◆ **What the task asks**
Only those lines in the data below from the line containing "defect Si_As, 1-in-12" through the line containing "[PET-OMat-S (machine-learned potential)] Nb2", both included, should be restated word for word.
------
{"compound": "ZrO2", "space_group": "#68", "system": "point defect N_O, biaxial ε∥ = -3.6% on (110), 25% N", "method": "revPBE", "computed largest eigenvalue gap in the neighborhood of the Fermi level [eV]": 2.090, "computed electronic gap between occupied and empty levels [eV]": 0.000, "measured": "undoped ZrO2 (phase not stated): band gap = 5.8 eV (indirect)"}
{"compound": "1T-HfSe2", "space_group": "P-3m1", "system": "Zr substituting for Hf, 1 in 9", "method": "HSE06@PBE", "computed largest eigenvalue gap in the neighborhood of the Fermi level [eV]": 1.014, "computed electronic gap between occupied and empty levels [eV]": 1.014, "measured": "undoped HfSe2 (1T octahedral layered, P-3m1): band gap = 1.13 eV"}
{"compound": "BSb", "space_group": "#216", "system": "point defect Ga_B, 1-in-27 replacement", "method": "LDA", "computed largest eigenvalue gap in the neighborhood of the Fermi level [eV]": 0.676, "computed electronic gap between occupied and empty levels [eV]": 0.676}
{"compound": "Ga2Al3P4As", "space_group": "Cm", "method": "r²SCAN", "computed largest eigenvalue gap in the neighborhood of the Fermi level [eV]": 1.494, "computed electronic gap between occupied and empty levels [eV]": 1.494}
{"compound": "SiGe", "space_group": "P-6m2", "system": "under +0.8% of biaxial strain in the (0001) plane", "method": "r²SCANh", "computed largest eigenvalue gap in the neighborhood of the Fermi level [eV]": 1.022, "computed electronic gap between occupied and empty levels [eV]": 1.022, "measured": "Si0.5Ge0.5 (alloy, amorphous): optical gap = 1.45 eV (film, hydrogenated a-Si,Ge:H, about 50 at.% Ge, glow discharge, Tauc plot)"}
{"compound": "ordered Ge0.5Sn0.5O2", "space_group": "#31", "system": "neutral point defect Vac_O (next to 3 Ge), 24-atom simulation cell", "method": "HSE06@PBE", "computed largest eigenvalue gap in the neighborhood of the Fermi level [eV]": 1.074, "computed electronic gap between occupied and empty levels [eV]": 1.074}
{"compound": "ordered Mg0.4Zn0.6S", "space_group": "#160", "method": "PBE0", "computed largest eigenvalue gap in the neighborhood of the Fermi level [eV]": 4.255, "computed electronic gap between occupied and empty levels [eV]": 4.255}
{"compound": "MgTe", "space_group": "#181", "system": "neutral point defect Vac_Te, 24-atom simulation cell", "method": "r²SCAN", "computed largest eigenvalue gap in the neighborhood of the Fermi level [eV]": 0.812, "computed electronic gap between occupied and empty levels [eV]": 0.812, "measured": "undoped MgTe (phase not stated): band gap = 3.49 eV"}
{"compound": "HfTiZr2O8", "space_group": "#121", "system": "neutral point defect O_i, 24-atom simulation cell", "method": "PBE", "computed largest eigenvalue gap in the neighborhood of the Fermi level [eV]": 3.152, "computed electronic gap between occupied and empty levels [eV]": 3.152}
{"compound": "tetragonal PbTiO3", "space_group": "#99", "method": "PBE", "computed largest eigenvalue gap in the neighborhood of the Fermi level [eV]": 1.958, "computed electronic gap between occupied and empty levels [eV]": 1.958}
{"compound": "Pb6SeTe5", "space_group": "#2", "system": "point defect P_Te (site 2 of 3), 1-in-10 replacement", "method": "PBE", "computed largest eigenvalue gap in the neighborhood of the Fermi level [eV]": 0.547, "computed electronic gap between occupied and empty levels [eV]": 0.000}
{"compound": "alpha-BeI2", "space_group": "Ibam", "system": "B substituting for Be, 25% B", "method": "PBE+D3(BJ)", "computed largest eigenvalue gap in the neighborhood of the Fermi level [eV]": 2.001, "computed electronic gap between occupied and empty levels [eV]": 0.000}
{"compound": "GeSi5", "space_group": "#44", "system": "point defect As_Si (next to 4 Si), As doping level: 20%", "method": "vdW-DF-cx", "computed largest eigenvalue gap in the neighborhood of the Fermi level [eV]": 0.515, "computed electronic gap between occupied and empty levels [eV]": 0.000}
{"compound": "RbNbSe3", "space_group": "#6", "system": "neutral point defect Vac_Nb, 30-atom simulation cell", "method": "PBEsol", "computed largest eigenvalue gap in the neighborhood of the Fermi level [eV]": 0.377, "computed electronic gap between occupied and empty levels [eV]": 0.000}
{"compound": "beta-Mg3As2", "space_group": "#164", "system": "point defect Si_As, 1-in-12 replacement", "method": "LAK", "computed largest eigenvalue gap in the neighborhood of the Fermi level [eV]": 1.218, "computed electronic gap between occupied and empty levels [eV]": 0.000, "measured": "undoped Mg3As2 (cubic, Ia-3): band gap = 2.6 eV"}
{"compound": "ordered Cd0.5Hg0.5Te", "space_group": "#156", "system": "neutral point defect Vac_Te (next to 3 Cd and 1 Hg), 36-atom simulation cell", "method": "PBEsol", "computed largest eigenvalue gap in the neighborhood of the Fermi level [eV]": 0.223, "computed electronic gap between occupied and empty levels [eV]": 0.223}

Calculated properties

[MACE-MPA-0 (machine-learned potential)] TlPdF3 [Pm-3m]: polycrystalline longitudinal elastic wave velocity v_l = 3.495 km s⁻¹, speed of sound (shear waves, polycrystal) = 1.633 km s⁻¹, Debye temperature (elastic) = 215.4 K
[WC] Bi1 Na2 Rb1 [Fm3̄m]: polycrystalline longitudinal elastic wave velocity v_l = 2.701 km s⁻¹, speed of sound (shear waves, polycrystal) = 1.617 km s⁻¹, Debye temperature (elastic) = 167.6 K
[HSE06 hybrid DFT] Mo15 Ta1 [Pm3̄m]: polycrystalline longitudinal elastic wave velocity v_l = 6.610 km s⁻¹, speed of sound (shear waves, polycrystal) = 3.600 km s⁻¹, Debye temperature (elastic) = 479.2 K
[DFT (PBEsol)] Fe2 Ti1 Zn1 [P4/mmm], lattice parameters set to TiFe₂Cd values (remark: doubtful): polycrystalline longitudinal elastic wave velocity v_l = 3.834 km s⁻¹, speed of sound (shear waves, polycrystal) = 2.161 km s⁻¹, Debye temperature (elastic) = 298.0 K
[MACE-MPA-0 (machine-learned potential)] Fe1 Mn1 W1 Zn1 [F4̄3m], lattice parameters set to WMnFeAl values: polycrystalline longitudinal elastic wave velocity v_l = 5.186 km s⁻¹, speed of sound (shear waves, polycrystal) = 2.426 km s⁻¹, Debye temperature (elastic) = 348.3 K
[PET-OMat-S (machine-learned potential)] Nb2 Ta1 [Fd3̄m]: polycrystalline longitudinal elastic wave velocity v_l = 4.585 km s⁻¹, speed of sound (shear waves, polycrystal) = 1.823 km s⁻¹, Debye temperature (elastic) = 230.9 K
[PET-OMAD-S (machine-learned potential)] Hf6GeSi [Pm-3]: polycrystalline longitudinal elastic wave velocity v_l = 3.815 km s⁻¹, speed of sound (shear waves, polycrystal) = 2.035 km s⁻¹, Debye temperature (elastic) = 252.7 K
[PET-OMat-S (machine-learned potential)] C1 Ga1 Zr3 [Pm3̄m]: polycrystalline longitudinal elastic wave velocity v_l = 5.892 km s⁻¹, speed of sound (shear waves, polycrystal) = 3.183 km s⁻¹, Debye temperature (elastic) = 401.1 K
[PET-OMat-S (machine-learned potential)] Al4 Cd1 Co1 O8 [F4̄3m]: polycrystalline longitudinal elastic wave velocity v_l = 7.736 km s⁻¹, speed of sound (shear waves, polycrystal) = 4.043 km s⁻¹, Debye temperature (elastic) = 618.0 K
[PET-OMat-S (machine-learned potential)] Cd3 Cl3 Sb1 [Pm3̄m], lattice parameters set to Cd₃SbBr₃ values: polycrystalline longitudinal elastic wave velocity v_l = 3.180 km s⁻¹, speed of sound (shear waves, polycrystal) = 1.765 km s⁻¹, Debye temperature (elastic) = 188.7 K
[DFT (PBEsol)] Li5 Mn1 Pt6 [Immm] (remark: not the ground state): polycrystalline longitudinal elastic wave velocity v_l = 3.792 km s⁻¹, speed of sound (shear waves, polycrystal) = 2.012 km s⁻¹, Debye temperature (elastic) = 281.7 K
[PET-OMat-S (machine-learned potential)] Ag1 In1 Sn1 [F4̄3m]: polycrystalline longitudinal elastic wave velocity v_l = 2.871 km s⁻¹, speed of sound (shear waves, polycrystal) = 1.159 km s⁻¹, Debye temperature (elastic) = 133.1 K
[PET-OMAD-S (machine-learned potential)] Mo3Rh [Pm-3n]: polycrystalline longitudinal elastic wave velocity v_l = 5.927 km s⁻¹, speed of sound (shear waves, polycrystal) = 2.878 km s⁻¹, Debye temperature (elastic) = 391.1 K
[WC] B1 Hf1 Rh3 [Pm3̄m]: polycrystalline longitudinal elastic wave velocity v_l = 5.705 km s⁻¹, speed of sound (shear waves, polycrystal) = 3.035 km s⁻¹, Debye temperature (elastic) = 422.3 K
[r2SCAN meta-GGA] Cd2 Ir1 O4 [P2/m], lattice parameters set to Mn₂IrO₄ values: polycrystalline longitudinal elastic wave velocity v_l = 5.218 km s⁻¹, speed of sound (shear waves, polycrystal) = 2.059 km s⁻¹, Debye temperature (elastic) = 311.1 K
[PET-OMAD-S (machine-learned potential)] Mg6 W1 [Fm3̄m]: polycrystalline longitudinal elastic wave velocity v_l = 5.149 km s⁻¹, speed of sound (shear waves, polycrystal) = 2.950 km s⁻¹, Debye temperature (elastic) = 351.5 K
[DFT-LDA] Co2 Mn1 Pd1 [P4/nmm]: polycrystalline longitudinal elastic wave velocity v_l = 5.790 km s⁻¹, speed of sound (shear waves, polycrystal) = 2.883 km s⁻¹, Debye temperature (elastic) = 428.6 K
[DFT (PBEsol)] Mn4 Ta1 Ti3 [C2/m]: polycrystalline longitudinal elastic wave velocity v_l = 6.206 km s⁻¹, speed of sound (shear waves, polycrystal) = 3.228 km s⁻¹, Debye temperature (elastic) = 457.1 K
[PET-MAD-S 1.6 (machine-learned potential)] Mo1 Se3 Sr1 [Pm3̄m]: polycrystalline longitudinal elastic wave velocity v_l = 4.083 km s⁻¹, speed of sound (shear waves, polycrystal) = 1.890 km s⁻¹, Debye temperature (elastic) = 217.4 K
[PET-OMat-S (machine-learned potential)] O3 Ti1 V1 [Pm3̄m] (remark: not the ground state): polycrystalline longitudinal elastic wave velocity v_l = 7.837 km s⁻¹, speed of sound (shear waves, polycrystal) = 3.635 km s⁻¹, Debye temperature (elastic) = 540.4 K
[r2SCAN meta-GGA] InAlPSb [Pmc21]: polycrystalline longitudinal elastic wave velocity v_l = 4.843 km s⁻¹, speed of sound (shear waves, polycrystal) = 2.707 km s⁻¹, Debye temperature (elastic) = 298.6 K
[PET-OMat-S (machine-learned potential)] Cr3 Ni1 [Pm3̄n]: polycrystalline longitudinal elastic wave velocity v_l = 6.475 km s⁻¹, speed of sound (shear waves, polycrystal) = 3.314 km s⁻¹, Debye temperature (elastic) = 492.4 K
[DFT (PBEsol)] Co2 Mn2 Ni1 Pd1 Pt2 [C2/m]: polycrystalline longitudinal elastic wave velocity v_l = 5.121 km s⁻¹, speed of sound (shear waves, polycrystal) = 2.861 km s⁻¹, Debye temperature (elastic) = 406.1 K
[MACE-MPA-0 (machine-learned potential)] Mo1 Os1 Ta2 [Fm3̄m]: polycrystalline longitudinal elastic wave velocity v_l = 5.742 km s⁻¹, speed of sound (shear waves, polycrystal) = 2.979 km s⁻¹, Debye temperature (elastic) = 390.7 K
------
◆ **Answer**
{"compound": "beta-Mg3As2", "space_group": "#164", "system": "point defect Si_As, 1-in-12 replacement", "method": "LAK", "computed largest eigenvalue gap in the neighborhood of the Fermi level [eV]": 1.218, "computed electronic gap between occupied and empty levels [eV]": 0.000, "measured": "undoped Mg3As2 (cubic, Ia-3): band gap = 2.6 eV"}
{"compound": "ordered Cd0.5Hg0.5Te", "space_group": "#156", "system": "neutral point defect Vac_Te (next to 3 Cd and 1 Hg), 36-atom simulation cell", "method": "PBEsol", "computed largest eigenvalue gap in the neighborhood of the Fermi level [eV]": 0.223, "computed electronic gap between occupied and empty levels [eV]": 0.223}

Calculated properties

[MACE-MPA-0 (machine-learned potential)] TlPdF3 [Pm-3m]: polycrystalline longitudinal elastic wave velocity v_l = 3.495 km s⁻¹, speed of sound (shear waves, polycrystal) = 1.633 km s⁻¹, Debye temperature (elastic) = 215.4 K
[WC] Bi1 Na2 Rb1 [Fm3̄m]: polycrystalline longitudinal elastic wave velocity v_l = 2.701 km s⁻¹, speed of sound (shear waves, polycrystal) = 1.617 km s⁻¹, Debye temperature (elastic) = 167.6 K
[HSE06 hybrid DFT] Mo15 Ta1 [Pm3̄m]: polycrystalline longitudinal elastic wave velocity v_l = 6.610 km s⁻¹, speed of sound (shear waves, polycrystal) = 3.600 km s⁻¹, Debye temperature (elastic) = 479.2 K
[DFT (PBEsol)] Fe2 Ti1 Zn1 [P4/mmm], lattice parameters set to TiFe₂Cd values (remark: doubtful): polycrystalline longitudinal elastic wave velocity v_l = 3.834 km s⁻¹, speed of sound (shear waves, polycrystal) = 2.161 km s⁻¹, Debye temperature (elastic) = 298.0 K
[MACE-MPA-0 (machine-learned potential)] Fe1 Mn1 W1 Zn1 [F4̄3m], lattice parameters set to WMnFeAl values: polycrystalline longitudinal elastic wave velocity v_l = 5.186 km s⁻¹, speed of sound (shear waves, polycrystal) = 2.426 km s⁻¹, Debye temperature (elastic) = 348.3 K
[PET-OMat-S (machine-learned potential)] Nb2 Ta1 [Fd3̄m]: polycrystalline longitudinal elastic wave velocity v_l = 4.585 km s⁻¹, speed of sound (shear waves, polycrystal) = 1.823 km s⁻¹, Debye temperature (elastic) = 230.9 K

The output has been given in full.